Catalonia’s regional government is finalizing plans developed by specialist anti-terrorist unit of the Mossos d’Esquadra to train teachers to keep watch for Islamic extremism, said Jordi Jané, the head of Catalonia’s regional interior ministry.
Teachers will be considered key in detecting the threat from home-grown jihadists who are inspired to join the so called ISIS terror group to launch attacks within Europe.
According to the guidelines reported in El Mundo, teachers will be told to report changes in behaviour among students such as; becoming shy and introverted, adopting traditional styles of Islamic dress or refusing to join in sports or cultural activities for "religious reasons".
The guidelines also advise how to monitor if students are accessing jihadist propaganda on school computers and to raise the alarm if students talk about leaving school to travel abroad.
Catalonia is considered a flashpoint in Spain for Islamic extremism as it is home to the highest concentration of Muslim immigrants within Spain and has numerous mosques with links to the Salafi movement, which advocates a fundamentalist approach to Islam.

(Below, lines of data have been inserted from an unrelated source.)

GeBiSbTe4, ultrathin sheet / GGA-PBE / average electron effective mass: 0.11 m₀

Computed values

Calculations on FeRu3 (space group P-6m2) (double counting: fixed, bands: pbesol, kelvin: 600) with PBEsol+DMFT at 600 K with a fixed double counting, paramagnetic yield a paramagnet's gap by DMFT of 0.0 eV, a mass enhancement by DMFT of 1.66, an electronic heat capacity coefficient γ by DMFT, per formula unit of 15.8 mJ/(mol K²), a paramagnet's largest lasting local moment along one axis by DMFT of 1.01 μB and a largest instantaneous local moment along one axis by DMFT of 2.17 μB. With r2SCAN+DMFT at 600 K with no U on the anions, paramagnetic, we obtain for K2SrTc2O5F2 (space group I4/mmm) (double counting: following, kelvin: 600) a paramagnet's gap by DMFT of 0.0 eV, a paramagnet's largest lasting local moment along one axis by DMFT of 0.56 μB and a largest instantaneous local moment along one axis by DMFT of 1.74 μB. With PBEsol+DMFT at 600 K with a fixed double counting, paramagnetic, we obtain for ZrMoMn (space group Imma) (double counting: fixed, kelvin: 600) a paramagnet's gap by DMFT of 0.0 eV, a mass enhancement by DMFT of 2.00, an electronic heat capacity coefficient γ by DMFT, per formula unit of 19.1 mJ/(mol K²), a lasting local moment by DMFT of 1.20 μB and an instantaneous local moment by DMFT of 2.42 μB. Calculations on Nb2Mn3Ge (space group P6_3/mmc) (double counting: fixed, bands: r2scan, kelvin: 600) with r2SCAN+DMFT at 600 K with a fixed double counting, paramagnetic yield a paramagnet's gap by DMFT of 0.0 eV, a paramagnet's largest lasting local moment along one axis by DMFT of 1.23 μB and a largest instantaneous local moment along one axis by DMFT of 2.32 μB. Calculations on Sm2MnCo3Si4 (space group P-4m2) (double counting: fixed, bands: r2scan, kelvin: 600) with r2SCAN+DMFT at 600 K with a fixed double counting, paramagnetic (remark: 4f levels left out; 4f moments left out) yield a paramagnet's gap by DMFT of 0.0 eV, a lasting local moment by DMFT of 1.86 μB and an instantaneous local moment by DMFT of 2.55 μB. With r2SCAN+DMFT at 600 K with a fixed double counting, paramagnetic, we obtain for FeB (space group Cmcm) (double counting: fixed, kelvin: 600) a paramagnet's gap by DMFT of 0.0 eV. In the lab, FeB (Pnma) shows a band gap of 0 eV (a metal, no gap). Calculations on Sr12Co5FeGa6As6O18 (space group C222) (double counting: following, bands: r2scan, kelvin: 600) with r2SCAN+DMFT at 600 K, paramagnetic yield a paramagnet's gap by DMFT of 0.0 eV, a paramagnet's largest lasting local moment along one axis by DMFT of 0.50 μB and a largest instantaneous local moment along one axis by DMFT of 2.04 μB. Calculations on Na2Hf4V3N9 (space group C2/m) (double counting: fixed, bands: pbesol, kelvin: 600) with PBEsol+DMFT at 600 K with a fixed double counting, paramagnetic yield a paramagnet's gap by DMFT of 0.0 eV, a mass enhancement by DMFT of 2.32, an electronic heat capacity coefficient γ by DMFT, per formula unit of 31.5 mJ/(mol K²), a paramagnet's largest lasting local moment along one axis by DMFT of 1.07 μB and a largest instantaneous local moment along one axis by DMFT of 1.97 μB. With PBEsol+DMFT at 600 K with a fixed double counting, paramagnetic, we obtain for Ni2Pd4Te (space group P4/mmm) (double counting: fixed, bands: pbesol, kelvin: 600) a paramagnet's gap by DMFT of 0.0 eV, a mass enhancement by DMFT of 2.90, an electronic heat capacity coefficient γ by DMFT, per formula unit of 46.2 mJ/(mol K²), a paramagnet's largest lasting local moment along one axis by DMFT of 0.70 μB and a largest instantaneous local moment along one axis by DMFT of 1.05 μB. With r2SCAN+DMFT at 600 K with a fixed double counting, paramagnetic, we obtain for Fe3Rh5Si2 (space group R-3m) (double counting: fixed, bands: r2scan, kelvin: 600) a paramagnet's gap by DMFT of 0.0 eV, a paramagnet's largest lasting local moment along one axis by DMFT of 2.81 μB and a largest instantaneous local moment along one axis by DMFT of 2.96 μB. Calculations on Ti2Co3RhIn2 (space group P4/nmm) (double counting: fixed, bands: r2scan, kelvin: 600) with r2SCAN+DMFT at 600 K with a fixed double counting, paramagnetic yield a paramagnet's gap by DMFT of 0.0 eV, a paramagnet's largest lasting local moment along one axis by DMFT of 0.48 μB and a largest instantaneous local moment along one axis by DMFT of 1.56 μB. With PBEsol+DMFT at 600 K with a fixed double counting, paramagnetic, we obtain for Co9Si (space group R-3m) (double counting: fixed, bands: pbesol, kelvin: 600) a paramagnet's gap by DMFT of 0.0 eV, a mass enhancement by DMFT of 3.43, an electronic heat capacity coefficient γ by DMFT, per formula unit of 356.8 mJ/(mol K²), a paramagnet's largest lasting local moment along one axis by DMFT of 1.36 μB and a largest instantaneous local moment along one axis by DMFT of 1.78 μB.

First-principles data

Task: estimate the PBEsol result for MgAg$_{2}$Zn (space group P4/mmm).
Answer: cell length a 4.331 Å, unit-cell edge length c 3.470 Å, ρ$_{calc}$ 7.792 g/cc, mean nearest-neighbour (NN) spacing 2.775 Å and mean separation ⟨d⟩ between silver and its 12 closest neighbors 2.871 Å

Task: estimate the r²SCAN result for La$_{4}$SbP$_{2}$Se (space group P2/m).
Answer: cell length a 7.562 Å, b 4.371 Å and unit-cell edge length c 7.645 Å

An estimated 75,000 Muslim students attend state-schools in Catalonia, representing around five percent of the 1.5million school pupils in the region.
The new guidelines are part of Spain’s Special Operational Anti-terrorist Plan which was activated in the wake of the Charlie Hebdo terrorist attacks in Paris in January last year when the terror alert level was raised in Spain to four out of a maximum five.

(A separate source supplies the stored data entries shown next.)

Simulation summary

Calculations on LuOs2 (P63/mmc) with r²SCAN yield a formation energy from the elements of -0.41 eV atom⁻¹.
Calculations on Th2O(PO4)2 (C2/m) with r²SCAN yield a formation energy from the elements of -3.28 eV atom⁻¹.
With GGA-PBE, we obtain for ScCo2In (Fm-3m) a formation energy from the elements of -0.23 eV atom⁻¹.
Calculations on potassium osmium oxide (KOsO3) (R-3) with r2SCAN+rVV10 yield a formation energy from the elements of -1.43 eV atom⁻¹.
Calculations on barium manganese copper antimonide (Ba2Mn3CuSb4) (I-42d) with GGA-PBE yield a formation energy from the elements of -0.39 eV atom⁻¹.
Calculations on barium manganese sulfide (BaMnS6) (R-3) with r²SCAN yield a formation energy from the elements of -0.90 eV atom⁻¹.
Calculations on lithium magnesium phosphide (Li4MgP2) (Pmm2) with r²SCAN yield a formation energy from the elements of -0.80 eV atom⁻¹.
Calculations on vanadium bromide (VBr5) (Pmmn) with r2SCAN+D4 yield a formation energy from the elements of -0.74 eV atom⁻¹.
Calculations on brannerite-type ThTi2O6 with HSE yield a formation energy from the elements of -3.49 eV atom⁻¹. Experiment gives it a formation enthalpy of -3095 kJ/mol (monoclinic (thorutite), 298 K).
With LDA, we obtain for Ag2SO4 (Fddd) a formation energy from the elements of -1.06 eV atom⁻¹. Experiment gives it a formation enthalpy of -715 kJ/mol, or -1.06 eV/atom (orthorhombic, 298 K).
Calculations on full-Heusler Co2VSi with r²SCAN yield a formation energy from the elements of -0.47 eV atom⁻¹.
With r²SCAN, we obtain for hafnium ruthenium boride (HfRu3B) (Pm-3m) a formation energy from the elements of -0.52 eV atom⁻¹.
Calculations on ordered Mg0.5Zn0.5Be2N2 (R-3m) with GGA-PBE yield a formation energy from the elements of -0.80 eV atom⁻¹.
Calculations on beta-ReCl4 with r²SCAN yield a formation energy from the elements of -0.84 eV atom⁻¹.
Calculations on CaLaB8 (Cmmm) with GGA-PBE yield a formation energy from the elements of -0.47 eV atom⁻¹.
Calculations on the Ce-Pt-Al compound CePt4Al4 (P63/mmc) with r²SCAN yield a formation energy from the elements of -1.08 eV atom⁻¹.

First-principles data

r2SCAN gives the (001) surface of LaIr2Si2 in I4/mmm (ending in Si over 2 Ir) a work function Φ of 4.66 eV.
r2SCAN predicts that the (210) surface plane of ordered Hf₀.₂₅Ti₀.₇₅N in No. 221 (Ti₂N₂ termination above HfTiN₂) has a work function Φ of 2.82 eV.
r2SCAN predicts that the (001) surface of La12YSn3 in P4/mmm (ending in 2 La over LaY) has a work function Φ of 2.93 eV.
r2SCAN predicts that the (101̄1) surface plane of Mg₄Pd₃Au in No. 166 (Mg termination above Pd, Mg, Pd, Mg and Pd) has a work function Φ of 3.50 eV.
r2SCAN+rVV10 gives the (100) surface plane of Ag₂InSnS₄ in No. 31 (S termination above 2 Ag) a work function Φ of 5.57 eV.
r2SCAN predicts that the (111) surface of Ca3Tl in Fm-3m (ending in half a plane of Ca over Ca and Ca) has a work function Φ of 2.91 eV.
r2SCAN predicts that the (010) surface of Cu3PSe3S in Cm (ending in CuSe over CuSe) has a work function Φ of 5.54 eV.
r2SCAN predicts that the (0001) surface of MnAl2Si in P63/mmc (ending in Al over MnSi) has a work function Φ of 3.70 eV.
r2SCAN predicts that the (101) surface of MgFeIr4Ga2 in P4/mmm (ending in half a plane of Ir over 2 Ga, 2 Ir and MgFe) has a work function Φ of 4.83 eV.
r2SCAN predicts that the (001) surface plane of LaIrPtAl₂ in No. 129 (Pt termination above 2 Al) has a work function Φ of 4.58 eV.
r2SCAN+rVV10 gives the (100) surface plane of ThBi₂ in No. 129 (half a layer of ThBi₂ termination above ThBi₂) a work function Φ of 3.94 eV.
r2SCAN predicts that the (101) surface plane of LaNi₂Si₂ in No. 139 (Si termination above Ni) has a work function Φ of 4.56 eV.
Simulation summary

| Formula | Symmetry | Case | Theory | Remark | Result | measured |
|---|---|---|---|---|---|---|
| Ca2PI | R-3m | - | DFT (PBE) | - | hole effective mass mh* harmonically averaged over directions 0.692 m_0 | - |
| TaReS2Se2 | P-6m2 | - | rev-vdW-DF2 | - | enthalpy of formation -0.6 eV per atom | - |
| Cd4SeTe3 | Cm | - | DFT (r2SCAN) | - | unit cell dimension a 16.89 Å; unit-cell edge length b 4.566 Å; unit cell dimension c 7.889 Å; density 5.625 g/cm3; mean nearest-neighbour distance 2.753 Å; interaxial angle β in the conventional cell 117.8 degrees | - |
| antifluorite lithium telluride | - | - | GW (G0W0 from PBE) | - | theoretical band-gap energy 3.8 eV | - |
| cesium hexafluorobromate | R-3 | - | PBE0@PBE | - | theoretical minimum vertical band gap 6.140 eV | - |
| K2Na6Mn5O10 | Cm | - | PBE+U | - | enthalpy of formation -1.7 eV per atom | - |
| 4H-silicon carbide | P6_3mc | biaxially strained by +0.5% in the (0001) plane | GW (G0W0 from PBE) | - | theoretical band-gap energy 3.1 eV | unstrained SiC (4H, P63mc): band gap 3.2 eV (298 K) |
| Hf2ZrTi2N5 | R3m | - | PET-OMat-S (machine-learned potential) | - | K0 252 GPa | - |
| CdZnS2 | P3m1 | - | HSE06@PBE | - | theoretical band-gap energy 2.3 eV | - |
| alpha-Ta5Si3 | I4/mcm | +1% biaxial strain in the (110) plane | PET-MAD-S 1.6 (machine-learned potential) | - | energy relative to the unstrained structure 3.677 meV atom⁻¹; mean in-plane stress σ∥ (positive = tensile) 3.762 GPa | - |
| SnPbGe2 | Pmm2 | biaxially strained by -1.6% in the (100) plane | DFT (PBEsol) | - | average DOS within approximately ±0.2 eV of the Fermi level 0.178 states/eV per atom; energy relative to the unstrained structure 3.305 meV atom⁻¹; mean in-plane stress σ∥ (positive = tensile) -1.109 GPa | - |
| Fe2CoNiB4 | Pm | -1.5% biaxial strain in the (100) plane, other dimensions held | DFT (PBEsol) | - | average DOS within approximately ±0.2 eV of the Fermi level 0.491 states/eV per atom; spin polarization ratio near the Fermi energy -57.88 %; maximum atom-resolved spin moment 0.651 Bohr magnetons; energy relative to the unstrained structure 7.912 meV atom⁻¹; mean in-plane stress σ∥ (positive = tensile) -11.49 GPa | - |
| iron arsenic sulfide | P2_1/c | sheared by +6.75% between the [100] and [010] axes | DFT (PBEsol) | - | energy relative to the unstrained structure 27.81 meV atom⁻¹; shear component of the stress tensor 9.421 GPa | - |
| Dy2Fe15Co2 | R-3m | - | DFT (PBE) | 4f levels left out | theoretical lowest unoccupied minus highest occupied band energy on the Brillouin-zone sampling grid (can exceed the band gap, 0 if smaller than 0.1 eV) 0.00 eV | - |
| HfSn3Te8 | R-3m | - | MACE-MPA-0 (machine-learned potential) | - | enthalpy of formation -0.3 eV per atom | - |
| SrIn2P2 | P6_3/mmc | - | DFT (PBEsol) | - | unit cell dimension a 4.092 Å; unit cell dimension c 17.74 Å; density 4.895 g/cm3; mean nearest-neighbour distance 2.704 Å | a = 4.095, c = 17.812 Å (hexagonal layered, single crystal, quoted from earlier crystal growth work) |
| Fe | Fm-3m | - | DFT (PBEsol) | doubtful | elastic stiffness c12 198.0 GPa; maximum atom-resolved spin moment 0.446 Bohr magnetons; Voigt-Reuss-Hill Poisson ratio ν_VRH 0.220; longitudinal acoustic velocity (polycrystalline average) 7.610 km s⁻¹ | Fe (fcc, Fm-3m): ordered moment 0.7 μB (for Fe, metastable fcc phase); Fe (phase not stated): Poisson's ratio 0.285 (80 K), longitudinal speed of sound 5950 m/s (polycrystal, 293 K, isotropic, unbounded solid) |
| Mg3ZnN | Pm-3m | - | PET-OMat-S (machine-learned potential) | without LO-TO splitting | highest optical phonon frequency at Γ 488 cm-1 | - |
| PrMn2Fe2Sn2 | Pnnm | - | DFT (PBE) | - | unit cell dimension a 7.152 Å; unit-cell edge length b 8.453 Å; unit cell dimension c 4.294 Å | - |
| barium orthogermanate | Pnma | - | DFT (PBEsol) | - | density 5.884 g/cm3; mean nearest-neighbour distance 1.999 Å; unit cell dimension a 7.537 Å; unit-cell edge length b 5.882 Å; unit cell dimension c 10.47 Å; Ge-site bond length averaged over the 4 nearest neighbours 1.768 Å | Ba2GeO4 (orthorhombic, Pnma): density 5.71 g/cm³ |
| KAg2PS4 | I-42m | biaxially strained by +3% in the (100) plane | DFT (PBEsol) | doubtful | hole effective mass mh* harmonically averaged over directions 0.665 m_0 | - |
| Na2WF4Cl2 | P4/mmm | - | DFT (PBEsol) | doubtful: it relaxed to a cell whose proportions differ from the given one's by over 8% | V/N 19 Å³ per atom | - |
| CdPbSeTe | P3m1 | - | DFT (PBEsol) | doubtful: it includes the strain energy of another functional's geometry | enthalpy of formation -0.3 eV per atom | - |
| PbZnSe2 | P3m1 | external pressure of 2 GPa | DFT (LDA) | - | theoretical minimum vertical band gap 1.034 eV | - |
| Ba2HfPbO6 | P4/mmm | - | DFT (r2SCAN) | - | V/N 15 Å³ per atom | - |
| Ga3V3N8 | P-6 | biaxially strained by -2% in the (0001) plane | PET-OMAD-S (machine-learned potential) | - | V/N 13 Å³ per atom | - |
| sodium bromide | Fm-3m | in the unit cell of AgBr | optB88-vdW | - | K0 31 GPa | unstrained NaBr (Fm-3m): bulk modulus 19.9 GPa (298 K) |
| MgY2Te4 | P-6m2 | biaxially strained by +2% in the (0001) plane | revPBE | - | V/N 43 Å³ per atom | - |
| inverse perovskite Ca3SnO | - | sheared by +4.5% between the [001] and [110] axes | DFT (PBEsol) | - | theoretical band-gap energy 0.0 eV | - |
| CdSnSeTe | P3m1 | - | PET-OMat-S (machine-learned potential) | - | enthalpy of formation -0.4 eV per atom | - |
| Sn3As2 | Pn-3m | in the unit cell of Zn3As2 | DFT (PBEsol) | - | average DOS within approximately ±0.2 eV of the Fermi level 0.306 states/eV per atom | - |
| CuAuO2 | R-3m | - | DFT (PBEsol) | - | average DOS within approximately ±0.2 eV of the Fermi level 0.464 states/eV per atom; average Fermi velocity 3.415 10⁵ m/s | - |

A programme to screen prisoners for radicalization inside Spain’s jails is already being implemented.
Education authorities in Brussels reportedly failed to act on concerns that a student who went on to become one of the Paris suicide bombers showed signs of radicalization in the classroom.

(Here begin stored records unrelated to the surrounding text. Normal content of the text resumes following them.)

Q: What does PBEsol give for fcc Au?
A: The unit cell dimension a is 4.078 Å, the crystallographic density D<sub>x</sub> is 19.29 g/cc, the mean nearest-neighbour distance is 2.883 Å and the minimum atomic pair distance r<sub>min</sub> is 2.883 Å.
As measured, it has a = 4.07 Å (face-centered cubic, 293 K, printed as angstrom, possibly old kX scale) and a density of 19.32 g/cm³ (ccp, 293 K).

Q: What does r²SCAN+rVV10 give for the neutral La vacancy (V<sub>La</sub>) (site 2 of 3) in La<sub>3</sub>O<sub>6</sub>Y (Cm) (vs. pure elements, 30 atoms/cell) (remark: doubtful: it includes the strain energy of another functional's geometry)?
A: The energy of formation is 13.69 eV.

Q: What does PET-OMat-S (machine-learned potential) give for the neutral N vacancy (V<sub>N</sub>) (site 3 of 4) in GeN<sub>4</sub>Si<sub>2</sub> (Cc) (vs. pure elements, 28 atoms/cell)?
A: The energy of formation is 3.60 eV.

Q: What does PBEsol give for the (111) cuprite Cu<sub>2</sub>O surface (7.3 Å slab)?
A: The mean nearest-neighbour distance is 1.830 Å, the film thickness measured between the outermost atomic centers is 6.170 Å and the minimum atomic pair distance r<sub>min</sub> is 1.813 Å.

Q: What does PBE give for the (100) Ge<sub>2</sub>PtZr surface (Pmn2<sub>1</sub>) (8.2 Å slab)?
A: The E<sub>surf</sub> is 1.15 J/m2.

Q: What does r²SCAN give for Ge<sub>2</sub>Si<sub>2</sub>TaW (Cm)?
A: The avg. distance from W to its 10 NNs is 2.691 Å and the avg. distance from Ta to its 10 NNs is 2.703 Å.

Q: What does PBEsol give for the (10-10) surface of La2Pd4CdPb (P-3m1) (4.0 Å film)?
A: The computed bandgap energy is 0.00 eV.

Task: estimate the revPBE result for the (111) surface of L12 Fe3Pt (Pm-3m) (4.2 Å film).
Answer: workfunction 4.57 eV

Task: estimate the r²SCAN result for a neutral Al-on-Pt antisite in B20 AlPt (P213) (32-atom cell, Pt-rich).
Answer: energy of formation 4.27 eV

Q: What does MACE-MPA-0 (machine-learned potential) give for the neutral Zn vacancy (Vac<sub>Zn</sub>) in VZn<sub>3</sub> (Pm-3m) (V-rich case, periodic cell with 32 atoms)?
A: The energy of formation is 1.53 eV.

Q: What does SevenNet-l3i5 (machine-learned potential) give for Ga3Al3As2P4 (Cm)?
A: The longitudinal sound speed in the polycrystalline material is 5.840 km s⁻¹, the transverse elastic wave velocity in the polycrystal is 3.200 km s⁻¹ and the Θ<sub>D</sub> (elastic) is 381.3 K.

Task: estimate the vdW-DF-C09 result for a sheet of SnMoO5 (P21/m) (2 layers).
Answer: E<sub>vac</sub> − E<sub>VBM</sub> 8.09 eV

Task: estimate the HSEsol result for the (010) GeN<sub>2</sub>OSi surface (Cm) (8.9 Å slab).
Answer: electron affinity (EA) 4.16 eV

Q: What does r²SCAN give for a sheet of V2Cl3Br3?
A: The unit cell dimension a is 6.383 Å, the mean nearest-neighbour distance is 2.437 Å, the vertical height h between the lowest and highest atoms is 2.813 Å and the avg. distance from Cl to its 2 NNs is 2.379 Å.

Task: estimate the rSCAN result for an ultrathin sheet of LaLuTe<sub>6</sub> (biaxially strained in-plane by +2.4%) (remark: doubtful).
Answer: N(E) within ~0.4 eV of E<sub>F</sub> 0.274 states/eV per atom

Task: estimate the HSE06@PBE result for a sheet of orthorhombic GeS (Pnma) (4 layers).
Answer: computed bandgap energy 1.90 eV
As measured, GeS (Pnma) has a band gap of 1.6 eV (nanostructure, 60 layers, absorption edge).

Q: What does PET-OMat-S (machine-learned potential) give for BiInS3 (P21/m)?
A: The volume per atom is 26.5 Å³/atom.

Task: estimate the PBEsol result for Ge at the In position (Ge<sub>In</sub>) in Al<sub>5</sub>InN<sub>6</sub> (P3m1) (substitution level 1/4).
Answer: unit cell dimension a 3.149 Å, unit cell dimension c 15.53 Å, mean distance between the dopant and its 4 nearest neighbours 1.877 Å and atomic volume change ΔΩ/Ω<sub>0</sub> -1.256 %

Task: estimate the revPBE+D3(BJ) result for an ultrathin sheet of AlB<sub>2</sub>N<sub>3</sub>.
Answer: E<sub>vac</sub> − E<sub>VBM</sub> 5.32 eV

Task: estimate the LDA result for the (0001) hexagonal Gd<sub>2</sub>O<sub>3</sub> surface (11.5 Å slab).
Answer: E<sub>vac</sub> − E<sub>VBM</sub> 6.05 eV

Q: What does rVV10 give for the (111) L12 In<sub>3</sub>Y surface (5.3 Å slab) (remark: doubtful: it includes the strain energy of another functional's geometry)?
A: The E<sub>surf</sub> is 0.86 J/m2.

Task: estimate the r²SCAN+rVV10 result for P substituting for S (next to 3 Nb) in NbWS2Se2 (P3m1) (1 in 8).
Answer: N(E) within ~0.4 eV of E<sub>F</sub> 0.356 states/eV per atom

Q: What does PBE give for C<sub>2</sub>Li<sub>2</sub>MgO<sub>6</sub> (R-3)?
A: The electron effective mass m* is 1.58 m₀.

Q: What does PBEsol give for the (11-20) ordered Cd<sub>0.5</sub>Hg<sub>0.5</sub>Te surface (R3m) (4.6 Å slab)?
A: The E<sub>vac</sub> − E<sub>VBM</sub> is 5.18 eV.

Bilal Hadfi, 20, who blew himself up outside the Stade de France in Paris on November 13th, had reportedly expressed extremist views at the Abbessens-Funck college in Brussels before dropping out to join ISIS in Syria.
An investigation has been launched as to why no further action was taken after teachers said that had reportedly informed the education board of their fears that Hadfi had been radicalized and was travelling to Syria.
During 2015, anti-terrorist agents arrested 98 suspected jihadists according to information provided by Spain's Interior Ministry.